Item 2. Code of Ethics.
 
Not applicable at this time.
 
Item 3. Audit Committee Financial Expert.
 
Not applicable at this time.

Item 4. Principal Accountant Fees and Services.
 
Not applicable at this time.
 
Item 5. Audit Committee of Listed Registrants.
 
Not applicable.
 
Item 6. Investments.

The Schedule of Investments is included as part of the report to shareholders filed under Item 1 of this form.
 
Item 7. Disclosure of Proxy Voting Policies and Procedures for Closed-End Management Investment Companies.
 
Not applicable.
 
Item 8. Portfolio Managers of Closed-End Management Investment Companies.

Not applicable.
 
Item 9. Purchases of Equity Securities by Closed-End Management Investment Company and Affiliated Purchasers.

Not applicable.

Item 10. Submission of Matters to a Vote of Security Holders.
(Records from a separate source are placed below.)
Simulation summary

When TaNbCN (P3m1) (3/3 SL) is calculated with MS2, the density of electronic states g(E) within roughly 0.4 eV on either side of the Fermi level is 0.463 states/eV per atom. We ran GGA-PBE on hcp scandium (P63/mmc) and found that its density of electronic states g(E) within roughly 0.4 eV on either side of the Fermi level is 1.761 states/eV per atom. We ran GGA-PBE on Ni3SeS (P3) (3/3 SL) and found that its density of electronic states g(E) within roughly 0.4 eV on either side of the Fermi level is 0.484 states/eV per atom. We ran WC on PdNiSeTe (P3m1) and found that its density of electronic states g(E) within roughly 0.4 eV on either side of the Fermi level is 0.621 states/eV per atom. When Pt (Fm-3m) is calculated with GGA-PBEsol, the density of electronic states g(E) within roughly 0.4 eV on either side of the Fermi level is 1.487 states/eV per atom. When AlAg (P4/mmm) (3/3 SL) is calculated with PBEsol+SOC, the density of electronic states g(E) within roughly 0.4 eV on either side of the Fermi level is 0.364 states/eV per atom. When ZrWN2 (P-3m1) is calculated with GGA-PBE, the density of electronic states g(E) within roughly 0.4 eV on either side of the Fermi level is 0.334 states/eV per atom. When beta-SrSi2 (I41/amd) is calculated with r2SCAN+rVV10, the density of electronic states g(E) within roughly 0.4 eV on either side of the Fermi level is 0.281 states/eV per atom. We ran r²SCAN on HfTiZr2N4 (Cm) (1/1 SL) and found that its density of electronic states g(E) within roughly 0.4 eV on either side of the Fermi level is 0.365 states/eV per atom. When Ni2Pt2GeSi3 (Pm) (1 + 1 superlattice) is calculated with LDA, the density of electronic states g(E) within roughly 0.4 eV on either side of the Fermi level is 0.324 states/eV per atom. When NaCl-type mercury oxide is calculated with GGA-PBE (remark: doubtful: the average over energy may be far from the value at the Fermi level itself, and can even change the other way), the density of electronic states g(E) within roughly 0.4 eV on either side of the Fermi level is 0.188 states/eV per atom. We ran SCAN on IrPt (P-6m2) (1/1 SL) and found that its density of electronic states g(E) within roughly 0.4 eV on either side of the Fermi level is 1.473 states/eV per atom. We ran GGA-PBE on Ti2TaAlC2 (P63/mmc) and found that its density of electronic states g(E) within roughly 0.4 eV on either side of the Fermi level is 0.347 states/eV per atom. We ran GGA-PBEsol on IrNiPtCu3 (P3m1) (1/1 SL) and found that its density of electronic states g(E) within roughly 0.4 eV on either side of the Fermi level is 0.846 states/eV per atom, its spin polarisation near the Fermi level is -15.02 % and its highest spin moment of any atom is 0.578 μ_B. We ran GGA-PBE on ZrNbCN (P4mm) (4/4 SL) and found that its density of electronic states g(E) within roughly 0.4 eV on either side of the Fermi level is 0.351 states/eV per atom. We ran GGA-PBEsol on LiSc (P4/nmm) (4/4 SL) and found that its density of electronic states g(E) within roughly 0.4 eV on either side of the Fermi level is 1.231 states/eV per atom. When Pd2CoNiGe2Si2 (Pm) (1/1 SL) is calculated with LDA, the density of electronic states g(E) within roughly 0.4 eV on either side of the Fermi level is 0.315 states/eV per atom. When CoRhNi2Cu2 (P3m1) (1/1 SL) is calculated with GGA-PBEsol, the density of electronic states g(E) within roughly 0.4 eV on either side of the Fermi level is 1.145 states/eV per atom, the spin polarisation near the Fermi level is -44.16 % and the highest spin moment of any atom is 1.640 μ_B. We ran revPBE on Ta2NbVC2 (P3m1) (1/1 SL) and found that its density of electronic states g(E) within roughly 0.4 eV on either side of the Fermi level is 0.448 states/eV per atom. We ran GGA-PBEsol on MnFeCo2Pd2Ni2 (Pmmm) (1 + 1 superlattice) and found that its density of electronic states g(E) within roughly 0.4 eV on either side of the Fermi level is 0.973 states/eV per atom, its spin polarisation near the Fermi level is -27.67 % and its highest spin moment of any atom is 3.203 μ_B. When Ti4CoNiCu2 (P4mm) (1/1 SL) is calculated with MS2, the density of electronic states g(E) within roughly 0.4 eV on either side of the Fermi level is 0.794 states/eV per atom, the spin polarisation near the Fermi level is -12.16 % and the highest spin moment of any atom is 1.384 μ_B. When PdPtGeSi (Pm) (1 + 1 superlattice) is calculated with PW91, the density of electronic states g(E) within roughly 0.4 eV on either side of the Fermi level is 0.270 states/eV per atom. When Ti4CN (I-4m2) is calculated with GGA-PBE, the density of electronic states g(E) within roughly 0.4 eV on either side of the Fermi level is 0.582 states/eV per atom. We ran GGA-PBE on PtNiGe2 (Pmn21) and found that its density of electronic states g(E) within roughly 0.4 eV on either side of the Fermi level is 0.338 states/eV per atom.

hybrid DFT (HSE06) predicts that Hf₃C₂ (P3̄m1, #164) (at the lattice parameters of Sc₃C₂) has a theoretical bandgap energy of 0.0 eV.
hybrid DFT (HSE06) predicts that WNbAl₁₀ (P312, #149) has a theoretical bandgap energy of 0.0 eV.
hybrid DFT (HSE06) predicts that CsAuZnTe2 (Cmme) has a ΔHf of -0.7 eV per atom.
PET-OMat-S (machine-learned potential) gives PbSnSSe (R3m, #160) (+2.4% (0001) biaxial strain, out-of-plane dimension fixed) (remark: without LO-TO splitting) a highest Γ-point phonon frequency of 205 cm^-1.
hybrid DFT (HSE06) gives InSbO₄ (indium antimonate) (Cmcm, #63) a theoretical Eg^dir of 2.749 eV.
DFT (r2SCAN) predicts that SrCaZn2Cl8 (I-4) (+3.6% shear strain between [001] and [110]) has a strain energy per atom of 1.320 meV/atom and a tangential stress of 0.479 GPa.
DFT (PBEsol) predicts that BaSr₂CaPt (P4/mmm, #123) (remark: without LO-TO splitting) has a highest Γ-point phonon frequency of 188 cm^-1.
TASK gives PdGeS4 (C2/m) an effective mass of electrons of 0.54 m_0.
DFT (PBEsol) predicts that InGaAlP₃ (Cc, #9) has a polycrystalline shear modulus in the Voigt-Reuss-Hill approximation of 42.55 GPa, a modulus of elasticity (Hill average) of 108.2 GPa, a Poisson's ratio (Voigt–Reuss–Hill average) of 0.272, an empirical Vickers hardness estimate of 6.426 GPa and a vL (polycrystal) of 5.932 km/s.
DFT (r2SCAN) predicts that AlB₂As₃ (I4̄m2, #119) (at a pressure of 5 GPa) (remark: doubtful: two programs disagree under PBEsol) has a mean phonon thermal conductivity κph at a temperature of 300 K of 106.9 W/(m·K), a κph ∥ c at 300 K of 72.46 W/(m·K) and an isotopically pure lattice thermal conductivity κ_pure at 300 K, averaged over x, y and z of 108.9 W/(m·K).
PET-OMat-S (machine-learned potential) gives GaIn₃As₂PSb (Cm, #8) (remark: without LO-TO splitting) a highest Γ-point phonon frequency of 279 cm^-1.
rMS-RPBEl gives Y₃Ag₃ZrTe₈ (R3̄m, #166) a ΔHf of -0.9 eV per atom.
rVV10 predicts that ordered Zr₀.₅Ti₀.₅Te₂ (P2/m, #10) (+2.4% (100) biaxial strain) has a lowest ω_opt(Γ) (< 0 if imaginary) of 61.85 cm^-1.
DFT (PBEsol) gives Ti₃MoSi₂ (Cmmm, #65) (remark: without LO-TO splitting) a highest Γ-point phonon frequency of 378 cm^-1.
DFT (r2SCAN) predicts that LaScIr (P4/nmm, #129) has a volume of 24 A^3/atom.
hybrid DFT (HSE06) predicts that HfTiNi₂Si₈ (P2/m, #10) has a ΔHf of -0.3 eV per atom.
r²SCAN+D3(BJ) gives TiVTaS₆ (P3m1, #156) a magnetic moment of 0.1 μB per atom.
DFT (PBEsol) predicts that Sc2S2O6ClF (Pm) (remark: without LO-TO splitting) has a highest Γ-point phonon frequency of 1023 cm^-1.
PET-OMAD-S (machine-learned potential) gives Ga₂AlP₂As (I4̄m2, #119) a volume of 21 A^3/atom.
mBEEF gives Cs2HgClBr3 (Immm) a ΔHf of -1.5 eV per atom.
DFT (r2SCAN) predicts that NaCdPO₄ (sodium cadmium phosphate) (I4̄, #82) (+3% (100) biaxial strain) has a strain energy per atom of 5.918 meV/atom and a mean in-plane normal stress in the tension-positive convention of 2.022 GPa.
hybrid DFT (HSE06) gives SrC2-II (C2/c) a volumetric mass density of 3.210 g/cc, a ⟨dNN⟩ of 1.749 angstrom, a lattice parameter a of 7.047 angstrom, a b-axis lattice constant of 4.468 angstrom, a unit-cell edge length c of 7.683 angstrom and a β angle of the conventional unit cell of 107.3 degrees. Experimentally, it has a = 7.045, b = 4.468, c = 7.684 Å (powder X-ray diffraction, on the paper's own axes). Experimentally, SrC2 (I4/mmm) has a density of 3.285 g/cm³ (X-ray).
HSE12 predicts that D019 Fe₃Sn ([11̄00] axis strained by +1%, remaining dimensions unchanged) has a magnetic moment of 2.2 μB per atom. In experiments on Fe3Sn (P63/mmc), the net moment is 1.7 μB/atom (at 2 K, by SQUID magnetometry, on a single crystal).
DFT (PBEsol) predicts that RbNaLi₂Se₂ (P4mm, #99) has a bulk modulus B of 23 GPa.
MS-PBEl gives BaSr₃SnGe₃ (Pmm2, #25) (remark: doubtful: it includes the strain energy of another functional's geometry) a ΔHf of -0.6 eV per atom.
hybrid DFT (HSE06) predicts that MnRuRhGe (F4̄3m, #216) has a bulk modulus B of 214 GPa.
DFT (r2SCAN) predicts that Mg₂Y₂ZnAu₃ (I4mm, #107) has a theoretical bandgap energy of 0.0 eV.
optB88-vdW predicts that HfTi₂PtAu₂Al₃ (Amm2, #38) has a ΔHf of -0.7 eV per atom.
hybrid DFT (HSE06) predicts that LiFe₂IO₆ (R3, #146) has a lattice parameter a of 5.359 angstrom, a unit-cell edge length c of 13.87 angstrom, a volumetric mass density of 4.931 g/cc and a ⟨dNN⟩ of 1.933 angstrom.
HSE03+SOC predicts that ZrW2N3 (R32) (on the lattice of TiW2N3) has a theoretical bandgap energy of 0.0 eV.
MEAM (force field) predicts that CuPt4 (I4/m) (-0.8% biaxial strain in the (001) plane) has a volume of 14 A^3/atom.
vdW-DF3-opt2 predicts that RbAgH2I4 (I222) has a lowest ω_opt(Γ) (< 0 if imaginary) of 15.82 cm^-1.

The registrant has not made any material changes to the procedures by which shareholders may recommend nominees to the registrant’s Board of Trustees.
 
 
 

 
 
Item 11. Controls and Procedures.

(a)        The registrant’s principal executive officer and principal financial officer have evaluated the registrant’s disclosure controls and procedures within 90 days of this filing and have concluded based on such evaluation, as required by Rule 30a-3(b) under the Investment Company Act, that the registrant’s disclosure controls and procedures were effective as of that date in ensuring that information required to be disclosed by the registrant in this Form N-CSR was recorded, processed, summarized, and reported within the time periods specified in the Securities and Exchange Commission’s rules and forms.
 
(b)        The registrant’s principal executive officer and principal financial officer are aware of no change in the registrant’s internal control over financial reporting (as defined in Rule 30a-3(d) under the Investment Company Act) that occurred during the registrant’s second fiscal quarter covered by this report that has materially affected, or is reasonably likely to materially affect, the registrant’s internal control over financial reporting.
 
Item 12. Exhibits.
 
(a)(1)    Not applicable.
 
(a)(2)    Separate certifications by the principal executive officer and principal financial officer of the registrant as required by Rule 30a-2(a) under the Act (17 CFR 270.30a-2(a)) are attached.
 
(a)(3)    Not applicable.
 
(b)        Separate certifications by the registrant’s principal executive officer and principal financial officer as required by Rule 30a-2(b) under the Act (17 CFR 270.30a-2(b)) are attached.
 
 
 

 
 
SIGNATURES
 
Pursuant to the requirements of the Securities Exchange Act of 1934 and the Investment Company Act of 1940, the registrant has duly caused this report to be signed on its behalf by the undersigned, thereunto duly authorized.
 
(Registrant)
Rydex Series Funds
 
     
By (Signature and Title)*
/s/ Donald C. Cacciapaglia
 
 
Donald C. Cacciapaglia, President
 
     
Date
September 05, 2014
 
 
Pursuant to the requirements of the Securities Exchange Act of 1934 and the Investment Company Act of 1940, this report has been signed below by the following persons on behalf of the registrant and in the capacities and on the dates indicated.
 
By (Signature and Title)*
/s/ Donald C. Cacciapaglia  
 
Donald C. Cacciapaglia, President
 
     
Date
September 05, 2014
 
     
By (Signature and Title)*
/s/ Nikolaos Bonos
 
 
Nikolaos Bonos, Vice President and Treasurer
 
     
Date
September 05, 2014
 
 
* Print the name and title of each signing officer under his or her signature.